§ **Task directions**
According to the thread on parallel XQuery processing below, by how much did the middleware reduce query processing time in the scenario with 8 nodes?

§ **Page excerpt**
[Start of Attachment]

Hi Christian, Christophe and all. Since 2013 we are developing a middleware to the parallel XQuery processing in huge XML data. Today, we are evaluating it with BaseX in a cluster. For example, in standalone mode we have queries that do not execute in a desktop platform (4Gb RAM and -Xmx 2Gb). These queries were executed with approximately 20 hours in only one cluster processing node (16Gb RAM and -Xmx 10Gb) - final result has ~2 GB. In our preliminary experiments, the query processing time was reduced in almost 80% with our middleware (scenario with 8 nodes, -Xmx 2Gb). We used XMark benchmark database with 1.0 GB, but further we will try with real databases with 5GB or more. In all cases, we focus in ad-hoc high-cost queries (with joins, aggregate functions etc.) and we did not mind with the the JVM behavior. Shortly, I think that you need adopt a partitioning strategy (we recommend virtually instead of physically) and distribute the processing overhead. Sure, if you have a distributed environment available and may to treat the JVM and DBMSX how a black-box. Kind regards, -- Luiz Matos Federal Fluminense University, Brazil
Hi Christophe,
Just a short reply (maybe someone else can give you some more profound feedback). I can't tell really much about J2EE servers in productive use. However, I would be interested to hear what is the main reason in your setup for the large memory consumption. Do you think there is some chance to speed up or optimize the queries you are evaluating?
Best, Christian

[End of Attachment]

§ **Entries shown**

[Start of Attachment]

DFT results

wurtzite GaN (space group #186), Mn substituting for Ga, charge -1, spin 5/2, about C3v symmetry, nucleus: Ga with 4 N at 1.95 Å, 5.18 Å from the atom with the most spin by DD-PBE0 on HSE06 geometries (remark: the isotropic part lacks core polarization) → Fermi contact term for ⁶⁹Ga 2.11 MHz, ⁶⁹Ga anisotropic hyperfine parameter b (A∥ = a + 2b) 0.25 MHz
beta-Ga₂O₃ (space group #12), Mg substituting for Ga, charge +1, spin 1, on the Ga site with 6 O at a mean 2.00 Å, about C1 symmetry, nucleus: Ga with 4 O at 1.82 to 1.90 Å, 4.3 Å from the atom with the most spin, mean of 2 alike by r2SCAN on HSE06 geometries (remark: the isotropic part lacks core polarization; in a test radical the isotropic part was over 25% off the all-electron value) → Fermi contact term for ⁶⁹Ga -23.1 MHz, ⁶⁹Ga anisotropic hyperfine parameter b (A∥ = a + 2b) 0.49 MHz
ZnGaInO₄ (space group #10), Mg substituting for Zn complexed with an O self-interstitial, Ga and Zn ordered in rows, charge +1, spin 1/2, about Cs symmetry, nucleus: Ga with 5 O at 1.87 to 2.14 Å, 4.49 Å from the atom with the most spin, mean of 2 alike by PBEsol on HSE06 geometries (remark: the isotropic part lacks core polarization) → Fermi contact term for ⁶⁹Ga -7.05 MHz, ⁶⁹Ga anisotropic hyperfine parameter b (A∥ = a + 2b) 0.72 MHz
ZB GaAs, missing Ga atom complexed with a H interstitial, charge 0, spin 1, about Cs symmetry, nucleus: Ga with 4 As at 2.45 to 2.47 Å, 2.45 Å from the atom with the most spin, mean of 2 alike by PBEsol on HSE06 geometries (remark: the ground state is unsure; not a gapped ground state in this method; rough, as it's sensitive to the k-mesh; the isotropic part lacks core polarization) → Fermi contact term for ⁶⁹Ga -4.03 MHz, ⁶⁹Ga anisotropic hyperfine parameter b (A∥ = a + 2b) 2.94 MHz
3C-GaP, P self-interstitial, charge 0, spin 1/2, about Cs symmetry, nucleus: Ga with 4 P at 2.36 to 2.37 Å, 5.42 Å from the atom with the most spin, mean of 2 alike by r2SCAN on HSE06 geometries (remark: the isotropic part lacks core polarization; in a test radical the isotropic part was over 25% off the all-electron value) → Fermi contact term for ⁶⁹Ga 25.3 MHz, ⁶⁹Ga anisotropic hyperfine parameter b (A∥ = a + 2b) 3.20 MHz
alpha-quartz SiO2 (space group P3221), C on O's site next to Ga on Si's site, charge -1, spin 1, about C1 symmetry, nucleus: Ga with 3 O at 1.81 to 1.82 Å and 1 C at 1.89 Å, part of the defect, 1.89 Å from the atom with the most spin by HSE06 (remark: the isotropic part lacks core polarization) → Fermi contact term for ⁶⁹Ga -91.2 MHz, ⁶⁹Ga anisotropic hyperfine parameter b (A∥ = a + 2b) -4.75 MHz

Computed values

1. rhombohedral InBiTe2 (R3m): MACE-MPA-0 (machine-learned potential) lowest zone-center optical phonon frequency (negative if imaginary) 39.30 cm⁻¹
2. tetragonal ordered In0.25Ga0.75As (P-4m2): DFT-PBEsol lowest zone-center optical phonon frequency (negative if imaginary) 50.93 cm⁻¹, lattice thermal conductivity (κ_xx + κ_yy + κ_zz)/3 at 300 K 18.29 W/m·K, κ_L perpendicular to c at 300 K 19.73 W/m·K, c-axis κ_lat at 300 K 15.40 W/m·K, κ_l,avg (300 K, no isotope scattering) 18.45 W/m·K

[End of Attachment]

§ **Answer box**
By almost 80%.